#### Exercise aim
Each line from the one that includes "With HSE06, we" to the last line of the data below should be set down exactly; no other lines are wanted.
###
First-principles data

ordered HgS0.5Se0.5 in P-4m2 / DFT (PBEsol) / volume 27 Å³ per atom
HfNbTi2Si4 in Pmmm / DFT (PBEsol) / volume 15 Å³ per atom
Bi2Zn in I4/mmm / DFT-LDA / volume 25 Å³ per atom
ordered Sn0.25Ge0.75 in P3m1 / rev-vdW-DF2 / volume 27 Å³ per atom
## TiMoReS6 (space group P3m1), at 4 GPa
rVV10 results
D(E) averaged from about 0.2 eV below to about 0.2 eV above E_F: 0.444 states/eV per atom
electron spin polarization in an energy window around E_F: 36.87 %
maximum local spin moment: 0.345 μ_B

## ordered In₀.₂₅Al₀.₇₅N (P3m1, trigonal), +1% isotropic strain within the (0001) plane
PBEsol results
lattice constant a: 3.239 Å
lattice constant c: 20.80 Å
density: 4.425 g/cm³
mean distance to the nearest neighbour: 1.918 Å
shortest distance from Al to its first shell of neighbours: 1.877 Å
longest distance from Al to its first shell of neighbours: 1.951 Å

## VSe₂ (vanadium diselenide), 2D sheet, uniaxial strain of +1% parallel to the shortest primitive vector
r2SCAN results
remark: not the ground state; doubtful
density of states within about 0.2 eV of the Fermi level: 0.405 states/eV per atom
spin polarisation near the Fermi level: 24.13 %
largest spin moment on one atom: 1.074 μB

## ordered Ge₀.₇₅Si₁.₂₅C (P3m1, trigonal)
LDA results
remark: doubtful: it includes the strain energy of another functional's geometry
energy of formation: 0.77 eV/atom

## HfNb3Si4 (Pmmn)
r2SCAN results
density of states within about 0.4 eV of the Fermi level: 0.442 states/eV per atom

Simulation summary

Within DFT-LDA, Ti3C2N (Immm) (under 9 GPa) is found to have a theoretical energy gap of 0.00 eV.
Within GGA-PBEsol, Zr4MoGa3 (I4/mcm) (under 16 GPa) is found to have a theoretical energy gap of 0.00 eV.
Within DFT-LDA, Ni4AgPdSn8 (C2/m) (biaxial ε∥ = -1%, (001) plane) is found to have a theoretical energy gap of 0.00 eV.
ordered Cs0.5K0.5CuC2 (P4/mmm) (+1.5% biaxial strain in (001), no Poisson relaxation) was studied in HSEsol, where its theoretical energy gap equals 3.04 eV.
Within HSEsol, Y3Pt4As4 (Immm) (on the lattice of Y3Ni4As4) is found to have a theoretical energy gap of 0.00 eV.
Ag2CuSbS4 (I-42m) was studied in HSE12, where its theoretical energy gap equals 1.02 eV.
ordered Sc0.2Al0.8N (Immm) was studied in GGA-PBEsol, where its theoretical energy gap equals 1.69 eV. When Sc0.2Al0.8N (wurtzite, P63mc) is measured, the band gap is 5.4 eV (film, optical absorption).
Pb2ZrO4 (I4/mmm) (at 12 GPa) was studied in evGW0@PBEsol, where its theoretical energy gap equals 2.33 eV.
Pt3SeS3Te2 (P3m1) (P3m1 order with 17% unlike pairs) was studied in OFR2, where its theoretical energy gap equals 0.00 eV.
Within HSE06 hybrid DFT, divanadium nitride (V2N) (I41/amd) is found to have a theoretical energy gap of 0.00 eV.
Within GGA-PBEsol, Sr2P2O2Se3 (C2/m) is found to have a theoretical energy gap of 0.55 eV.
Ta4ZnSnC2 (P-6m2) was studied in BEEF-vdW, where its theoretical energy gap equals 0.00 eV.
ordered Si0.5Sn0.5 (I-4) was studied in HSE06 hybrid DFT, where its theoretical energy gap equals 1.01 eV.
Within PBEsol+D3(BJ), LiBGeO4 (I-4) (+0.5% biaxial strain in the (110) plane) is found to have a theoretical energy gap of 4.65 eV.
NbI5 (P-1) (at 6 GPa) was studied in HSE06+D3(BJ), where its theoretical energy gap equals 0.77 eV. As measured, NbI5 (phase not stated) at ambient pressure has a band gap of 1.0 eV.
Within optB88-vdW, In2GaAl2As5 (I-4m2) is found to have a theoretical energy gap of 0.27 eV.
ordered Hf0.5Ti0.5Te2 (P2/m) was studied in rev-vdW-DF2, where its theoretical energy gap equals 0.00 eV.
Within r2SCAN meta-GGA, Mn3Ir (I4/mmm) (remark: doubtful) is found to have a theoretical energy gap of 0.00 eV. Experiment gives Mn3Ir (L12 (AuCu3 type), Pm-3m) a band gap of 0 eV (metallic, no gap).
Within HSE06+D3, Hf2TiSe6 (C2/m) (-0.5% uniaxial strain along [010]) is found to have a theoretical energy gap of 0.65 eV.
NbV5C2As2 (Amm2) was studied in TM, where its theoretical energy gap equals 0.00 eV.
copper aluminum ditelluride (CuAlTe2) (I-42d) was studied in HSE06 hybrid DFT, where its theoretical energy gap equals 2.20 eV. When it is measured, the band gap is 2.06 eV (chalcopyrite, 300 K).
Xe (Fm-3m) was studied in DD-r2SCANH, where its theoretical energy gap equals 10.07 eV. Experiment gives Xe (solid, Fm-3m) a band gap of 9.28 eV (exciton absorption spectrum).
AgCu2Ru5 (Cm) was studied in HSE06 hybrid DFT, where its theoretical energy gap equals 0.00 eV.
Within HSE06 hybrid DFT, PrRhNiSnSb (P4/nmm) is found to have a theoretical energy gap of 0.00 eV.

Computed values

Calculations on the reaction GaCl3 → GaCl2* + Cl* at a full inhibitor layer of butanethiol (bound by BuSH → C4H9S* + ½ H2; 5.9 per nm²) on bare Mo(110) surface (1.54 nm² surface unit cell) with optB88-vdW//r2SCAN+rVV10 (remark: not checked against measurements; other bonds change too; the inhibitors move aside, over an unknown barrier; the top may be a constrained point on the way into the layer) yield a ΔETS (vs. separated reactants) of 1.16 eV.

With GGA-PBEsol, we obtain for the anatase polymorph of TiO2 with 1 Ga and 1 Sb incorporated substitutionally at Ti sites for every 8 formula units (most stable of the configurations tested, unstressed P-42m structure, axes as in ideal anatase with a ≤ b) (remark: the same calculation in PBEsol on the r2SCAN+rVV10 structure missed its lab check) an electronic contribution to the permittivity along a of 6.11, a high-frequency dielectric constant along b of 6.11 and an optical dielectric constant along the c axis of 5.70.

With RPBE//rev-vdW-DF2, we obtain for CH3F* on Al-terminated Al3Ta(110) (remark: the same calculation in rev-vdW-DF2 missed its lab check) an Ead (negative = bound) of 0.06 eV and a formation energy taking CH4(g), HF(g) and H2(g) as reference states of 1.27 eV.

Calculations on interstitial Fe in zinc-blende GaAs in F-43m (neutral, 2 unpaired electrons) with HSE06 (partly with r2SCAN force constants) + T-matrix and Boltzmann transport (remark: the same calculation in r2SCAN missed its lab check; leaves out scattering by the defect's spin or reorientation) yield a lattice thermal conductivity κL (300 K, 1e17 defects/cm³) of 46.2 W/(m K), a κL at 300 K with 1 × 10¹⁸ defects/cm³ of 45.9 W/(m K), a lattice thermal conductivity κl (300 K, 1e19 defects/cm³) of 43.5 W/(m K), a κL at 300 K with 1 × 10²⁰ defects/cm³ of 31.4 W/(m K) and a κL at 300 K with 1 × 10²¹ defects/cm³ of 14.1 W/(m K).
Simulation summary

ZnCaO₂ (Pmmn) / MS0 (remark: doubtful: it includes the strain energy of another functional's geometry) / E_f: -2.20 eV/atom
PbGe₈Si₃ (P3m1) / SCAN (remark: doubtful: it includes the strain energy of another functional's geometry) / E_f: 0.13 eV/atom
Pt₂TiLaGe₂ (P-3m1) / BLYP (remark: doubtful: it includes the strain energy of another functional's geometry) / E_f: -0.85 eV/atom
Tl₂Fe₂As (Fmm2) / PBE / E_f: 0.37 eV/atom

Calculations on ZnVTi<sub>2</sub> [P4/mmm] with rVV10 yield a D(E) averaged from about 0.2 eV below to about 0.2 eV above E<sub>F</sub> of 1.486 states/eV per atom and an average Fermi velocity of 2.362 10⁵ m/s. Calculations on NbPdAl [P63/mmc] with LDA+SOC yield a D(E) averaged from about 0.2 eV below to about 0.2 eV above E<sub>F</sub> of 0.734 states/eV per atom. With r2SCAN meta-GGA, we obtain for Au<sub>2</sub>RhSc [P4/mmm] (-1.5% uniaxial deformation along [110]) a D(E) averaged from about 0.2 eV below to about 0.2 eV above E<sub>F</sub> of 0.131 states/eV per atom, an energy difference ΔE with respect to the unstrained lattice of 1.217 meV per atom and a uniaxial tensile stress (negative in compression) of -1.973 GPa. Calculations on MgZr3 [I4/mmm] (+1.5% biaxial strain in the (001) plane) with DFT (PBEsol) (remark: doubtful: the average over energy may be far from the value at the Fermi level itself, and can even change the other way) yield a D(E) averaged from about 0.2 eV below to about 0.2 eV above E<sub>F</sub> of 0.805 states/eV per atom.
Within GGA-PBEsol, Zn2SiGeN4 (Pc) (-2% biaxial strain in the (001) plane) (remark: doubtful) is found to have a directional harmonic mean hole mass ⟨1/mh*⟩⁻¹ of 0.805 m_e.
CdSnGe2O7 (C2) (-2% uniaxial strain along [100]) was studied in r²SCAN, where its directional harmonic mean hole mass ⟨1/mh*⟩⁻¹ equals 2.259 m_e, its total energy per atom referenced to zero strain equals 2.426 meV/atom and its uniaxial stress (tension positive) equals -2.878 GPa.
A 2D form of Sc2Ge2Se5 (-1% biaxial strain in its plane) was studied in LDA (remark: doubtful), where its directional harmonic mean hole mass ⟨1/mh*⟩⁻¹ equals 0.371 m_e.
A 2D form of BiSbS3 (+3% biaxial strain in its plane) was studied in GGA-PBE, where its directional harmonic mean hole mass ⟨1/mh*⟩⁻¹ equals 1.167 m_e, its total energy per atom referenced to zero strain equals 13.60 meV/atom and its mean normal membrane stress (tension positive) equals 2.548 N/m.
Within GGA-PBE, SnGe2O6 (C2) (-1.2% biaxial strain in the (001) plane) (remark: doubtful) is found to have a directional harmonic mean hole mass ⟨1/mh*⟩⁻¹ of 5.676 m_e.
Within GGA-PBE, ordered Ba0.5Sr0.5ZrO3 (Fm-3m) (at 4 GPa) (remark: doubtful) is found to have a directional harmonic mean hole mass ⟨1/mh*⟩⁻¹ of 1.259 m_e.
Within LAK, Sn4Se5S3 (Cm) (remark: doubtful) is found to have a directional harmonic mean hole mass ⟨1/mh*⟩⁻¹ of 0.709 m_e.
Ba3HfTi2O9 (Amm2) was studied in GGA-PBEsol (remark: doubtful), where its directional harmonic mean hole mass ⟨1/mh*⟩⁻¹ equals 1.386 m_e.
HfSnGe2O8 (Cmm2) (+2.4% biaxial strain in the (010) plane, other dimensions held) was studied in GGA-PBEsol, where its directional harmonic mean hole mass ⟨1/mh*⟩⁻¹ equals 1.683 m_e, its total energy per atom referenced to zero strain equals 21.29 meV/atom and its average in-plane stress (tensile positive) equals 12.80 GPa.
Within WC, ordered Sn0.5Ge0.5O2 (P-421m) is found to have a directional harmonic mean hole mass ⟨1/mh*⟩⁻¹ of 1.490 m_e.
Within GGA-PBE, Ga2Te3 (Cc) is found to have a directional harmonic mean hole mass ⟨1/mh*⟩⁻¹ of 0.206 m_e. When Ga2Te3 (α, cubic, F-43m) is measured, the hole mass is 0.23 m_e.
BaZrO2I2 (P4mm) was studied in PBE+D3(BJ), where its directional harmonic mean hole mass ⟨1/mh*⟩⁻¹ equals 0.714 m_e.
ordered PbSe0.25S0.25Te0.5 (P2/m) was studied in r²SCAN (remark: doubtful), where its directional harmonic mean hole mass ⟨1/mh*⟩⁻¹ equals 0.115 m_e.
Within GFN1-xTB (tight binding), ordered MoS1.5Se0.5 (P3m1) (-3% biaxial strain in the (0001) plane) (remark: doubtful: it relaxed to a cell whose proportions differ from the given one's by over 8%) is found to have a directional harmonic mean hole mass ⟨1/mh*⟩⁻¹ of 1.345 m_e, a total energy per atom referenced to zero strain of 19.53 meV/atom and an average in-plane stress (tensile positive) of -5.938 GPa.
CaSrTi2O6 (P4/mmm) was studied in GGA-PBE (remark: doubtful), where its directional harmonic mean hole mass ⟨1/mh*⟩⁻¹ equals 1.173 m_e.
ordered Hf0.25Zr0.5Ti0.25O2 (C222) (+3% biaxial strain in the (001) plane) was studied in GGA-PBEsol (remark: doubtful), where its directional harmonic mean hole mass ⟨1/mh*⟩⁻¹ equals 2.006 m_e.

DFT results

* C3H5LiO2 (space group P21/c, No. 14): r2SCAN+rVV10 volume per atom 8.8 Å^3/atom; vs experimental value: volume 9.36 Å³/atom (160 K, diffraction)
* Ga3IrNb2 (space group P63/mmc, No. 194): r²SCAN volume per atom 15.3 Å^3/atom
* Ni5Sb (space group Cmmm): r²SCAN volume per atom 11.9 Å^3/atom
* NaNH3I (space group P21/m, No. 11): r2SCAN+rVV10 volume per atom 16.9 Å^3/atom
* Zn15Cu2Y2 (space group R-3m, No. 166): r²SCAN volume per atom 15.2 Å^3/atom
* C16H12Br2N4O (space group Fdd2, No. 43): r2SCAN+rVV10 volume per atom 10.5 Å^3/atom
* Ag2GaAl (space group C2/c): r²SCAN volume per atom 16.6 Å^3/atom
* PtTa8 (space group I4/mmm, No. 139): r²SCAN volume per atom 17.6 Å^3/atom
* AuZnTe2 (space group I-42d, No. 122): r2SCAN+rVV10 volume per atom 28.7 Å^3/atom
* AlIr2LaCa (space group Imm2, No. 44): r²SCAN volume per atom 21.4 Å^3/atom
* TiBa2Te4 (space group P21/m, No. 11): r2SCAN+rVV10 volume per atom 37.7 Å^3/atom
* LaSiAs3 (space group Pna21): r²SCAN volume per atom 24.4 Å^3/atom; vs experimental value: LaSiAs3 (Pbca): volume 23.89 Å³/atom (diffraction)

DFT results

trigonal La₂ScP₃ (P3̄m1) by DFT (r2SCAN) -> L* (CIELAB colour) 66, redness (a*) 1, CIELAB b* (+ yellow, − blue) 0.00, C*ab 1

the initially clean (100) surface of MgO after 2.8 O per nm² have each been replaced by 2 Br (surface unit cell of 1.41 nm²) was studied in r2SCAN+rVV10 (remark: a rebuilt layer, which a real surface needn't reach; from a provisional projection), where its mean Br-Mg ICOHP for added Br bonded to 2 Mg equals -1.30 eV and its mean ICOBI per Br–Mg bond, added Br with 2 Mg neighbors equals 0.19.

VSiP [P4/nmm] by DFT-HSE06 => ΔEf -0.61 eV atom⁻¹
Ag4Sn [C2/m] by optB86b-vdW (remark: doubtful: it includes the strain energy of another functional's geometry) => ΔEf -0.02 eV atom⁻¹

{"compound": "intermetallic Sc2IrCu", "space_group": "Fm-3m", "method": "r2SCAN", "density of states within about 0.2 eV of the Fermi energy [states/eV per atom]": 0.554, "mean Fermi speed [10⁵ m/s]": 5.175}
{"compound": "intermetallic WCoPt", "space_group": "Imm2", "system": "+2% strain along [010], no Poisson relaxation", "method": "PBEsol", "density of states within about 0.2 eV of the Fermi energy [states/eV per atom]": 0.825, "mean Fermi speed [10⁵ m/s]": 3.870, "energy relative to the unstrained structure [meV atom⁻¹]": 6.820, "longitudinal stress in uniaxial tension (+) or compression (−) [GPa]": 7.960}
{"compound": "Hg₂Sb₂O₇", "space_group": "Fd3̄m, No. 227", "system": "(331) surface", "method": "r2SCAN meta-GGA", "remark": "may be polar", "surface formation energy [J/m^2]": 1.47}
{"compound": "Se₂S", "space_group": "C2, No. 5", "system": "(100) surface", "method": "r2SCAN meta-GGA", "surface formation energy [J/m^2]": 0.06}
{"compound": "TiPd4Zn3", "space_group": "I4/mmm", "system": "(001) surface", "method": "r2SCAN meta-GGA", "surface formation energy [J/m^2]": 1.64}
{"compound": "chalcopyrite BeGeAs₂", "system": "(112) surface", "method": "r2SCAN meta-GGA", "remark": "may be polar", "surface formation energy [J/m^2]": 1.06}
{"compound": "ScTiNiSi₂", "space_group": "Pmmn, No. 59", "system": "(012) surface, nonmagnetic calculation", "method": "r2SCAN meta-GGA", "surface formation energy [J/m^2]": 1.86}
{"compound": "Fe₇Al", "space_group": "I4/mmm, No. 139", "system": "(001) surface", "method": "r2SCAN meta-GGA", "surface formation energy [J/m^2]": 2.18}
{"compound": "Na₇Bi₂Nb₅O₂₁", "space_group": "R3, No. 146", "system": "(011̄2) surface", "method": "r2SCAN meta-GGA", "remark": "may be polar", "surface formation energy [J/m^2]": 1.05}
{"compound": "Lu₂NiSn₆", "space_group": "Cmmm, No. 65", "system": "(131) surface, nonmagnetic calculation", "method": "r2SCAN meta-GGA", "surface formation energy [J/m^2]": 0.88}
{"compound": "Li8MgNi", "space_group": "P4/nmm", "system": "(001) surface", "method": "r2SCAN meta-GGA", "surface formation energy [J/m^2]": 0.39}
{"compound": "Ag2HgSiO4", "space_group": "Fmm2", "system": "(311) surface", "method": "r2SCAN meta-GGA", "remark": "perhaps lowered by a distortion", "surface formation energy [J/m^2]": 0.68}
{"compound": "CaS", "space_group": "P6₃/mmc, No. 194", "system": "(101̄8) surface", "method": "r2SCAN meta-GGA", "remark": "may be polar", "surface formation energy [J/m^2]": 1.02}
{"compound": "Zr₂Fe₃Ni", "space_group": "P6₃/mmc, No. 194", "system": "(213̄0) surface", "method": "r2SCAN meta-GGA", "surface formation energy [J/m^2]": 2.31}
{"compound": "MgIr₃Ge₂", "space_group": "Pnma, No. 62", "system": "(101) surface", "method": "r2SCAN meta-GGA", "surface formation energy [J/m^2]": 1.57}
{"compound": "Pd₅Tl₃", "space_group": "P3̄m1, No. 164", "system": "(213̄0) surface", "method": "r2SCAN meta-GGA", "remark": "perhaps lowered by a distortion", "surface formation energy [J/m^2]": 0.82}
{"compound": "Ba₄Zn₄Ge₁₉", "space_group": "R3c, No. 161", "system": "(112̄0) surface", "method": "r2SCAN meta-GGA", "surface formation energy [J/m^2]": 0.81}
{"compound": "BaCa₂Ru₂O₇", "space_group": "Cmc2₁, No. 36", "system": "(100) surface", "method": "r2SCAN meta-GGA", "surface formation energy [J/m^2]": 0.94}
{"compound": "Cs₅In(CN₂)₃", "space_group": "P1, No. 1", "system": "(111̄) surface", "method": "r2SCAN meta-GGA", "remark": "may be polar", "surface formation energy [J/m^2]": 0.24}
{"compound": "NbWB", "space_group": "Cmcm, No. 63", "system": "(170) surface", "method": "r2SCAN meta-GGA", "surface formation energy [J/m^2]": 3.62}
{"compound": "Cd2GeTe4", "space_group": "I-4", "system": "(001) surface", "method": "r2SCAN meta-GGA", "surface formation energy [J/m^2]": 0.35}
{"compound": "RaSrTa₂O₇", "space_group": "Immm, No. 71", "system": "(100) surface", "method": "r2SCAN meta-GGA", "surface formation energy [J/m^2]": 0.94}
{"compound": "Li₄MgCd₂ZnTe₄Br₄", "space_group": "Pmc2₁, No. 26", "system": "(010) surface", "method": "r2SCAN meta-GGA", "surface formation energy [J/m^2]": 0.17}
{"compound": "Sr₂CaO₃", "space_group": "P3̄m1, No. 164", "system": "(011̄2) surface", "method": "r2SCAN+rVV10", "surface formation energy [J/m^2]": 0.78}
{"compound": "BaBeSiO2F4", "space_group": "P21", "system": "(001) surface", "method": "r2SCAN meta-GGA", "surface formation energy [J/m^2]": 0.04}
{"compound": "Mg4Sc5In3S16", "space_group": "P2", "system": "(001) surface", "method": "r2SCAN+rVV10", "remark": "may be polar", "surface formation energy [J/m^2]": 0.88}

First-principles data

crystal	symmetry	case	functional	calculated smallest direct gap [eV]	experimental value
tetragonal ordered Sc₀.₅In₀.₂₅Al₀.₂₅N	I4̄m2	+0.8% biaxial strain parallel to (100)	PBE0	3.538	-
rock-salt MgO	-	-	DFT-PBE	4.489	band gap 7.8 eV (direct)
monoclinic Al₃Ga₂InAs₆	Cm	-1% biaxial strain parallel to (001)	revPBE+D3(BJ)	0.763	-
trigonal ordered SnS₁.₂₅Se₀.₇₅	P3m1	+1.6% biaxial strain parallel to (0001)	PBE+D3(BJ)	0.951	unstrained SnS1.25Se0.75 (alloy, P-3m1): optical gap 1.71 eV (300 K, piezoreflectance)
tetragonal InLiO₂	-	+3.6% biaxial (001) strain at constant perpendicular cell length	HSE06@PBE	3.650	-
trigonal SiC	P3m1	-	DFT (LDA)	2.812	SiC (cubic, F-43m): smallest direct gap 6.0 eV (300 K)
tetragonal ordered MgS₀.₅Se₀.₅	P4̄m2	+1% uniaxial deformation along [110]	GW (G0W0 from PBE)	4.337	-
GeWO5	I4mm	-	rSCAN	2.640	-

{"compound": "UIrGa5", "space_group": "P4/mmm", "method": "LDA", "density of states within about 0.2 eV of the Fermi level [states/eV per atom]": 0.621}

Al(PO3NH3)(SO4) (space group P3) by r²SCAN+rVV10 => incompressibility 47 GPa
PbTa2N2Cl6 (space group C2/m) by the study of doping limits (r²SCAN+rVV10, against HSE06's band edges) => depth of the n-type pinning level below the bottom of the conduction band 0.70 eV
Nb5S2 (space group I4/mmm) by r²SCAN+rVV10 => ρ 7.32 g/cc, energy relative to competing phases 48 meV/atom, cohesive energy 6.39 eV/atom, density of states at the Fermi level 0.68 per eV per atom
Zn6In5GaAs6Te6 (space group Pmm2) by r²SCAN+rVV10 => hydrogenic donor binding energy 5.4 meV, a_B* of a hydrogen-like donor 104.5 Å, static dielectric constant for point-charge screening 12.7
Ba3Pd8Hg (space group R3m) by r²SCAN => enthalpy of formation -0.57 eV/atom
Y4Ge3 (space group I-43d), (100) surface by r²SCAN => γ_surf 1.27 J m⁻²
TiW3 (space group Fm-3m) by PBEsol, with faces that a learned potential relaxed and DFT didn't => formation energy of a 5 nm nanoparticle from MLIP-relaxed slabs (no DFT relaxation) 0.359 eV/atom
Ca4MgS5 (space group I4/m) by r²SCAN => enthalpy of formation -2.28 eV/atom
K2PdTe2 (space group Immm) by r²SCAN+rVV10 => atomic volume 32.0 Å3/atom
Ru2O5 (space group P4_2/mnm) by r²SCAN => ρ 5.30 g/cc, energy relative to competing phases 94 meV/atom
Li3La(CN2)3 (space group R3c) by r²SCAN => enthalpy of formation -0.73 eV/atom
BaCaGeO4 (space group Pnma) by an estimate of Ce³⁺'s light (PBEsol ΔSCF and a learned potential's force constants) => Ce(III) luminescence Stokes shift (est.) 0.36 eV, estimated spectral width of each of the two luminescence bands of trivalent cerium at 300 K 251 meV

With GGA-PBEsol, we obtain for Ga9Pt2Y3 in #71 (+1% biaxial strain in the (100) plane) a density of states within about 0.4 eV of the Fermi level of 0.337 states/eV per atom.

Calculations on Ba2LaRuS6 in R-3 (at 1.5 GPa) with r²SCAN (remark: doubtful: differences from other cells or methods may come from unequal k-meshes, smearings or other settings) yield a largest spin moment on one atom of 1.722 μB.

With GGA-PBEsol, we obtain for zinc-blende FeN in F-43m (at 6 GPa) (remark: doubtful) a density of states within about 0.2 eV of the Fermi level of 0.668 states/eV per atom and a mean Fermi velocity of 3.609 10⁵ m/s.

With SevenNet-0+D3(BJ) (machine-learned potential), we obtain for GaInS2 in #187 (on the lattice of InGaSe2) (remark: without LO-TO splitting) a top optical phonon of 294 cm-1.

With HSE06, we obtain for W2SeTe3 in #156 a theoretical smallest direct gap of 1.352 eV.

With PBE+D3(BJ), we obtain for PtHfS2Se2 in #6 (-1% uniaxial strain along [010]) a volume of 20.9 Å³/atom.

Calculations on Mg6S5Se in #156 with GGA-PBE yield an energy of formation of -1.40 eV/atom.

With PBE0, we obtain for Zn5S3SeTe in Imm2 a theoretical band gap of 2.87 eV.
###
#### Answer to this problem
With HSE06, we obtain for W2SeTe3 in #156 a theoretical smallest direct gap of 1.352 eV.

With PBE+D3(BJ), we obtain for PtHfS2Se2 in #6 (-1% uniaxial strain along [010]) a volume of 20.9 Å³/atom.

Calculations on Mg6S5Se in #156 with GGA-PBE yield an energy of formation of -1.40 eV/atom.

With PBE0, we obtain for Zn5S3SeTe in Imm2 a theoretical band gap of 2.87 eV.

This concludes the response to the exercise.